Of the clubs represented at FIFA World Cup 2022, AFC Ajax gave players most game-time under the age 23, amounting to 1,962 official matches and 147,618 minutes. It is notable that the clubs that have made the biggest contributions to developing players at Qatar 2022 by this measure all have at least three characteristics in common: expertise in developing young players, a policy of recruiting talent early, and the willingness to give them game-time, either in their first teams or in their B-teams.
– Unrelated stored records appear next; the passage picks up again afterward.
DFT results

loss of one H atom from adsorbed CH3C(CH2)CH3 to the N/Ti-terminated TiN(100) surface, leaving CH3C(CH2)CH2* and H* by r²SCAN+rVV10//rev-vdW-DF2 (remark: not checked against measurements) → reaction energy with each species adsorbed separately 0.22 eV
loss of one H atom from adsorbed SiH3F to the Mo(111) surface, leaving SiH2F* and H* by r²SCAN+rVV10//rev-vdW-DF2 (remark: not checked against measurements) → reaction energy with each species adsorbed separately -1.82 eV
bare W(110) surface, reaction OctSH → C8H17S* + H* (OctSH = 1-octanethiol), lateral cell area: 1.48 nm² by optB88-vdW//r²SCAN+rVV10 (remark: not checked against measurements) → ΔE_rxn (separated reactants → adsorbed products, surface annealed) -3.76 eV
the reaction CHCH2CHC* → CCH2CHC* + H* on Rh(211) by rev-vdW-DF2 (remark: not checked against measurements) → reaction energy with each species adsorbed separately -0.42 eV
P2_ad → 2 P_ad step on the Si-terminated (112) slab of tetragonal MoSi2 by rev-vdW-DF2 (remark: not checked against measurements; the surface itself rearranges) → reaction energy with each species adsorbed separately -0.23 eV
Si(111) whose top-layer Si atoms each carry one H, etch step (*Si)3SiH + Br2(g) → (*Si)2SiHBr + *SiBr (Br2 breaking the Si-Si back bond), lateral cell area of 1.15 nm² by rev-vdW-DF2//r²SCAN+rVV10 (remark: not checked against measurements; a ligand bridges two atoms, which the equation doesn't show; other bonds change too) → reaction energy from the separated reactants to the product 0.21 eV
loss of one H atom from adsorbed HCHO to the Al/Rh-terminated RhAl(110) surface, leaving HCO* and H* by rev-vdW-DF2 (remark: not checked against measurements) → reaction energy with each species adsorbed separately -0.23 eV
amorphous HfO2 with 6.7 OH/nm², reaction [C11H19O2]* + HfCl4 → Cl* + [C11H19O2]HfCl3* at a full inhibitor layer of 2,2,6,6-tetramethyl-3,5-heptanedione (enol) (bound by Hthd + OH* → C11H19O2* + H2O; 1.7 per nm²), lateral cell area: 1.19 nm² by HSE06-D3(BJ)//r²SCAN+rVV10 (remark: not checked against measurements; in the adsorbed product the ligand only bridges to the surface; one patch of a glass that a learned potential made) → reaction energy with the products still adsorbed, referenced to the separated reactants -1.36 eV
bare Cu(111), reaction SiMe2(nOct)(NMe2) → C12H28NSi* + H* (by C-H scission; SiMe2(nOct)(NMe2) = (dimethylamino)dimethyl(octyl)silane), 1.48 nm² cell by r²SCAN+rVV10 (remark: not checked against measurements) → ΔE_rxn (separated reactants → adsorbed products, surface annealed) -1.59 eV
loss of one H atom from adsorbed CH3CH(CH3)NC(CH3)NC(CH3)CH3 to the Co/Si-terminated CoSi(100) surface, leaving CH3CH(CH3)NC(CH3)NC(CH2)CH3* and H* by optB88-vdW//rev-vdW-DF2 (remark: not checked against measurements) → reaction energy with each species adsorbed separately -0.28 eV
H-containing amorphous SiBCN (8 at.% H, simulated as Si28B24N54C8H10), reaction Si-C + NH3 → Si-NH2 + H-C of one molecule with one Si-C bond, for one representative 1.88 Å Si–C bond, attacked Si coordinated by 3 N and 1 C, leaving C by 1 B and 3 Si, at 77°, 99° and 115° to the breaking bond by r²SCAN on r²SCAN+rVV10 geometries (remark: the same calculation in r2SCAN+rVV10 missed its lab check on reaction energies; the glass is a bond-switching model; this glass's gap and easiest reactions may be those of defects; counted from a lower form of the glass) → net reaction energy E_rxn (reference: molecule in vacuum and empty glass matrix, negative values favorable) 0.23 eV
reaction CH2CNCH* + O* → CH2CNC* + OH* on the Ir(111) surface by RPBE//rev-vdW-DF2 (remark: not checked against measurements) → reaction energy with each species adsorbed separately 0.49 eV
the reaction Ni(dmap)* → Ni* + dmap* on Si-terminated NiSi2(111), dmap: 1-dimethylamino-2-propoxide by optB88-vdW//rev-vdW-DF2 (remark: this method puts whole depositions too far uphill) → reaction energy with each species adsorbed separately 0.18 eV
reaction CH3C(CH)CC(CH2)CH3* + O* → CH3C(CH)CC(CH)CH3* + OH* on the Ru(10-11) surface by optB88-vdW//rev-vdW-DF2 (remark: not checked against measurements) → reaction energy with each species adsorbed separately 0.18 eV
amorphous SiO2 with 4.1 OH/nm², reaction O-[C6H15Si]* + HfCp(NMe2)3 → O-Hf(C5H5)(NMe2)2* + [C6H15Si]NMe2 (HfCp(NMe2)3 = (cyclopentadienyl)tris(dimethylamido)hafnium) at a full inhibitor layer of butyl(dimethylamino)dimethylsilane (bound by SiMe2(nBu)(NMe2) + H* → SiC6H15* + C2H7N; 2.1 per nm²), lateral cell area: 1.45 nm² by HSE06-D3(BJ)//r²SCAN+rVV10 (remark: not checked against measurements; one patch of a glass that a learned potential made; the separated products may be too high; the slab has a lower form) → overall reaction energy, separated reactants to separated products -0.05 eV
Al(N(CH3)2)3(ad) + ScBr3(ad) → Al(N(CH3)2)3Br(ad) + ScBr2(ad) on Al3Sc(111) (Al/Sc-terminated) by r²SCAN+rVV10//rev-vdW-DF2 (remark: this method puts whole depositions too far uphill) → reaction energy with each species adsorbed separately 0.80 eV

Environmental factors at play

In both national and local contexts, environmental factors can also be decisive for clubs' ability to train and develop young players. Examples include the specific rules and regulations adopted by national associations and professional leagues to encourage the development of young players, systems of financial support, and the way youth coaches are trained to work with young players. Senior leaders within clubs also play a key role in shaping their clubs' youth development systems, as it is their responsibility to draw up a clear vision with this aim in mind, and to develop the strategies required to achieve it.

Significance of B-teams

If we consider the ten clubs that have contributed most to the development of players at FIFA World Cup 2022, it is striking that all ten have B-teams playing within their respective countries' professional league structures. Most play in the third tier of the domestic league pyramid or below, but there are exceptions, such as AFC Ajax's B-team, which plays in the Dutch second tier. 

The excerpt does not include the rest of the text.